■ Exercise
Up to and including the line containing "[r2SCAN-D4//PBE0-D3(BJ)] gas-phase reaction", set down each line of the entries below exactly, starting from the first, and leave out the rest.

■ Dataset entries
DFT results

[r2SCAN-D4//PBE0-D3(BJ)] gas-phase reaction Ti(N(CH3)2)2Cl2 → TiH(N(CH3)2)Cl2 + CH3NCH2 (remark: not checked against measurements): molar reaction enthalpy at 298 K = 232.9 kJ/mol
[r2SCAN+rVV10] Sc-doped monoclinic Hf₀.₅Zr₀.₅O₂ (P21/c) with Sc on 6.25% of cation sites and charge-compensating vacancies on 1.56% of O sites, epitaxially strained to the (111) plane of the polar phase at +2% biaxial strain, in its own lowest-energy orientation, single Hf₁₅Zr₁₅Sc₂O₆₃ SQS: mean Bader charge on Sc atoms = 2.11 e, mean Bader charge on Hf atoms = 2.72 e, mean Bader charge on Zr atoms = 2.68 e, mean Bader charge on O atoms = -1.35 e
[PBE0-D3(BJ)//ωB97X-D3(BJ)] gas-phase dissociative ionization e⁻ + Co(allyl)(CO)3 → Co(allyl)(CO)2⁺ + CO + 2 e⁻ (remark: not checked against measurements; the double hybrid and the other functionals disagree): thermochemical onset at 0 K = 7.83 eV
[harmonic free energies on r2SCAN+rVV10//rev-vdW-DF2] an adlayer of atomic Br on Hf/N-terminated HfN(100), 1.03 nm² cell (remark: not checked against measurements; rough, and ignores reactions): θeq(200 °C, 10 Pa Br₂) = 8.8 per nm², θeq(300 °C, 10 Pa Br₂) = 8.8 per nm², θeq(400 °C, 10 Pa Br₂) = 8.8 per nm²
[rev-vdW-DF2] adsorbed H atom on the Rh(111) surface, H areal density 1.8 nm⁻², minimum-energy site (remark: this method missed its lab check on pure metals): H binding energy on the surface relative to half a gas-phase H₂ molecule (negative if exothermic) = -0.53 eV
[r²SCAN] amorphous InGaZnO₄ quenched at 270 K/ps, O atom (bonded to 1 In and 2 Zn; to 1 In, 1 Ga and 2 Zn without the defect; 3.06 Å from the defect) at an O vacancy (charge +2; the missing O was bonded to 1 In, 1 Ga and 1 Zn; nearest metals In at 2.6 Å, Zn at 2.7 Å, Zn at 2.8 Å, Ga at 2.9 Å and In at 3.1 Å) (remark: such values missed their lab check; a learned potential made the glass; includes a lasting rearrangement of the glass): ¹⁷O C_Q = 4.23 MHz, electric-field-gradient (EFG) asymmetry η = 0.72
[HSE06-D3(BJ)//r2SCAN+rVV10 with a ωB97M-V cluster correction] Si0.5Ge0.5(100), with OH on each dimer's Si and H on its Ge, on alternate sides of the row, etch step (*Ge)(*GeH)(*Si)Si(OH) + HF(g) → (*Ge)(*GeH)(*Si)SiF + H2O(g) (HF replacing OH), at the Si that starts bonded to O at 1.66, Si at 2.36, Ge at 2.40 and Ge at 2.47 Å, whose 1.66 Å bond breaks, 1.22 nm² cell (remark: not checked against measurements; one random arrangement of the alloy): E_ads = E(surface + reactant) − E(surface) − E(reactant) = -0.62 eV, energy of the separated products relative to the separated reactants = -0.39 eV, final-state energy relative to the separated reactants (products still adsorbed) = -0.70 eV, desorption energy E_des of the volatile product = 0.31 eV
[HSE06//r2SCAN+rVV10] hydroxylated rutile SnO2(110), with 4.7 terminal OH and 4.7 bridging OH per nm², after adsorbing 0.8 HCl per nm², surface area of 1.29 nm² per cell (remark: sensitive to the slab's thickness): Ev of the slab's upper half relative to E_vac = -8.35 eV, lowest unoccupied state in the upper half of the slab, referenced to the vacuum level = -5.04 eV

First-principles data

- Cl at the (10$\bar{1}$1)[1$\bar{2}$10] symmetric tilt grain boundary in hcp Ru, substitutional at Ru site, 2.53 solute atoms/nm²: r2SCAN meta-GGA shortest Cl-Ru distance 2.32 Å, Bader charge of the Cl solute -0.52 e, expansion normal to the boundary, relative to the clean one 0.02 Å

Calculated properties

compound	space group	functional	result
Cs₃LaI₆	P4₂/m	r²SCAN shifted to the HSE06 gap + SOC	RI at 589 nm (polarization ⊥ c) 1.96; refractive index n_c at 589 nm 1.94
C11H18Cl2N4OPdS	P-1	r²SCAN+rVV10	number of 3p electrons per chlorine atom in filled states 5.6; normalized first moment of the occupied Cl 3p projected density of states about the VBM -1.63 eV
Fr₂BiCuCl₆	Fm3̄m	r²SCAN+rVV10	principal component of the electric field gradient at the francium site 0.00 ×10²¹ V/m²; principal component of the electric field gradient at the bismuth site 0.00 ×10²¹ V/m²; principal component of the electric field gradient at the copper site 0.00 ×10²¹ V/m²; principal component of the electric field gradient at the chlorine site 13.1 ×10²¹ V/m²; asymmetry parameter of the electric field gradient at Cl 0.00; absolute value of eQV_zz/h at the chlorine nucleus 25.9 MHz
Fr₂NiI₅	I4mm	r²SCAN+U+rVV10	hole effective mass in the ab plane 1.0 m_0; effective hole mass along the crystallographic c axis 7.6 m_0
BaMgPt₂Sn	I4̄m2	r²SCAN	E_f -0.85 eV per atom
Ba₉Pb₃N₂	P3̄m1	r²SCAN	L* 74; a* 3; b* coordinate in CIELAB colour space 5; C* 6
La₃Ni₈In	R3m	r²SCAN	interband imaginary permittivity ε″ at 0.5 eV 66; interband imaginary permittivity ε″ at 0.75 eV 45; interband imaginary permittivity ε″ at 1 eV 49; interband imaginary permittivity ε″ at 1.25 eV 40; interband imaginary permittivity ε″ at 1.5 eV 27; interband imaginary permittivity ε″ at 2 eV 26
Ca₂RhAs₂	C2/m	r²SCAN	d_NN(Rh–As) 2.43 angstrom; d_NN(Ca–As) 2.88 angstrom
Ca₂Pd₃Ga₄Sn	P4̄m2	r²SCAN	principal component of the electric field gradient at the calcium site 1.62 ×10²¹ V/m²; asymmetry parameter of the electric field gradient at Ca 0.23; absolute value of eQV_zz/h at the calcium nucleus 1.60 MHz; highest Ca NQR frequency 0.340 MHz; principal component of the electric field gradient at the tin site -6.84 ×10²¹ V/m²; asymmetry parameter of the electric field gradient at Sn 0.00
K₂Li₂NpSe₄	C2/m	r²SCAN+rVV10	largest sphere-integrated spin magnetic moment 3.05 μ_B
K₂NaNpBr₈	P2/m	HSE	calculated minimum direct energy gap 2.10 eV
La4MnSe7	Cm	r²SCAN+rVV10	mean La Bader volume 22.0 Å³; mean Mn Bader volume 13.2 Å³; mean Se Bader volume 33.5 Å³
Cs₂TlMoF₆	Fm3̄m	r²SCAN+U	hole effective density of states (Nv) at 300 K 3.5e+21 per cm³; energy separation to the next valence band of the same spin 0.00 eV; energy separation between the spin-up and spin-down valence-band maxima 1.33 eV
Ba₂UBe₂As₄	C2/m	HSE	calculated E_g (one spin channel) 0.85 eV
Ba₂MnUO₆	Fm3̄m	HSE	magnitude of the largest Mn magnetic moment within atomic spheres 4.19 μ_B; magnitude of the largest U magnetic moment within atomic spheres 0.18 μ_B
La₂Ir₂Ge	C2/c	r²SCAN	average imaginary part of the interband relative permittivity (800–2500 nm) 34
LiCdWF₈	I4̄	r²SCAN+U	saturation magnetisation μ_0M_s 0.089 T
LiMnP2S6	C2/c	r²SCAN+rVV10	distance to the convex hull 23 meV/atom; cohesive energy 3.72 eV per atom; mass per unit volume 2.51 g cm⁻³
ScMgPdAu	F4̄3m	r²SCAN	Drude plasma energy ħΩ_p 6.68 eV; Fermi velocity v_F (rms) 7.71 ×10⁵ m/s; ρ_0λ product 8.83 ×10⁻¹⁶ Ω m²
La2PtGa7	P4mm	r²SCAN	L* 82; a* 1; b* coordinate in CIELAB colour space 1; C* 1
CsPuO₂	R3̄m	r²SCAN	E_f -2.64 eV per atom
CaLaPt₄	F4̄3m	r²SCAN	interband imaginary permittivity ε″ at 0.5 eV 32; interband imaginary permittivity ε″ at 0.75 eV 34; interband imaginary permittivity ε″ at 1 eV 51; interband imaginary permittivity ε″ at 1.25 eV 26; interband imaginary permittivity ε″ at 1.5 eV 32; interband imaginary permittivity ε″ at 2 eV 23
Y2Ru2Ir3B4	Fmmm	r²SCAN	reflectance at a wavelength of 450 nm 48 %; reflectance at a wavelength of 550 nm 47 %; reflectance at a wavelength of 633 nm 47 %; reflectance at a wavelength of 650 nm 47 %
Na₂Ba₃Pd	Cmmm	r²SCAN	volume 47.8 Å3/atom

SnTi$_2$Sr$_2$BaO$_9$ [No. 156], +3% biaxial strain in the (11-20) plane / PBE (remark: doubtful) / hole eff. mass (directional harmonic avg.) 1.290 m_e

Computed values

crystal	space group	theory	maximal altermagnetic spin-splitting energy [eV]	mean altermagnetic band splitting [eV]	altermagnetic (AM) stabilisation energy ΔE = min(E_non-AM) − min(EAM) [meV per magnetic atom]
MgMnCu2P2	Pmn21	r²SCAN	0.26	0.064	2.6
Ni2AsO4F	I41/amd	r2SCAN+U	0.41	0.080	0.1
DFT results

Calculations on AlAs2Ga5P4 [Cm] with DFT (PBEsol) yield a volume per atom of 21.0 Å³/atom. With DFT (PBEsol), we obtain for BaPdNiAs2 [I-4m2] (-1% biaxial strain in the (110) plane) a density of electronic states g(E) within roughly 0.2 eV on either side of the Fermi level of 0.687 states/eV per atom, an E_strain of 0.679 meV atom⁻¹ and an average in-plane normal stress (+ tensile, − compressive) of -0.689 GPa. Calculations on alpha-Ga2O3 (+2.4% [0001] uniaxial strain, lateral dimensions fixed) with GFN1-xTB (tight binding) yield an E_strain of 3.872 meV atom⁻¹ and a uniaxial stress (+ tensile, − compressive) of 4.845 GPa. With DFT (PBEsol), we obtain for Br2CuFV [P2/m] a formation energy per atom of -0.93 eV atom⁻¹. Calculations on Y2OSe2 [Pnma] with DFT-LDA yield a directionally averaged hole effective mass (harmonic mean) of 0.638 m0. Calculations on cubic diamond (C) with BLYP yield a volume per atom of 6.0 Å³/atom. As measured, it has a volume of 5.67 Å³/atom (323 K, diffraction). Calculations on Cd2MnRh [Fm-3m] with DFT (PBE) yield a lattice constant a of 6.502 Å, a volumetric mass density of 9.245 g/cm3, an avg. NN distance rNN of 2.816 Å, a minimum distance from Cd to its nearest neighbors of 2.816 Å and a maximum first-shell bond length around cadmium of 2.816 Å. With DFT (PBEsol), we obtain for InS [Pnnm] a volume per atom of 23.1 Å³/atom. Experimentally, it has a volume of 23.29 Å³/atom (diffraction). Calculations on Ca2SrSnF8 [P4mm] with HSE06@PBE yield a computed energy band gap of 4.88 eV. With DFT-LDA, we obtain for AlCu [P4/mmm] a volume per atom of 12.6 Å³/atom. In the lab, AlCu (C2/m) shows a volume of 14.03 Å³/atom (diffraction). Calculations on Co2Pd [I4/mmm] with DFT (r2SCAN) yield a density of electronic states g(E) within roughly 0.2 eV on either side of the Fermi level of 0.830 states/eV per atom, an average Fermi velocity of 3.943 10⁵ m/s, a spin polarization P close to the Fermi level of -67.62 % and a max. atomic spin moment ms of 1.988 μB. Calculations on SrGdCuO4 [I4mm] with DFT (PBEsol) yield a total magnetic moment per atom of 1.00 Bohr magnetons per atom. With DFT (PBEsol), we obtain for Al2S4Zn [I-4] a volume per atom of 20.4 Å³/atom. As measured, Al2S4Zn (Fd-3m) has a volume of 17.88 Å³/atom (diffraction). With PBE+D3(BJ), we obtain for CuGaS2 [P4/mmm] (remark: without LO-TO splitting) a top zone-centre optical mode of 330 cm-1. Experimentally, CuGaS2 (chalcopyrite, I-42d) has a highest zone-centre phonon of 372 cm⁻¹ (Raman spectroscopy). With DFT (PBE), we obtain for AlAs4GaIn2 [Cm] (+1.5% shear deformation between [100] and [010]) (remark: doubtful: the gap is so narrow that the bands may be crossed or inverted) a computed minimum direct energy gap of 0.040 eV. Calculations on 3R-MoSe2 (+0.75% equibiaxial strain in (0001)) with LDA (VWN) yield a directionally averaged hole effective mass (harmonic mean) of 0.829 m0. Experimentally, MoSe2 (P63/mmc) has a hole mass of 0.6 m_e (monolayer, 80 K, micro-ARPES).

■ Written response
DFT results

[r2SCAN-D4//PBE0-D3(BJ)] gas-phase reaction Ti(N(CH3)2)2Cl2 → TiH(N(CH3)2)Cl2 + CH3NCH2 (remark: not checked against measurements): molar reaction enthalpy at 298 K = 232.9 kJ/mol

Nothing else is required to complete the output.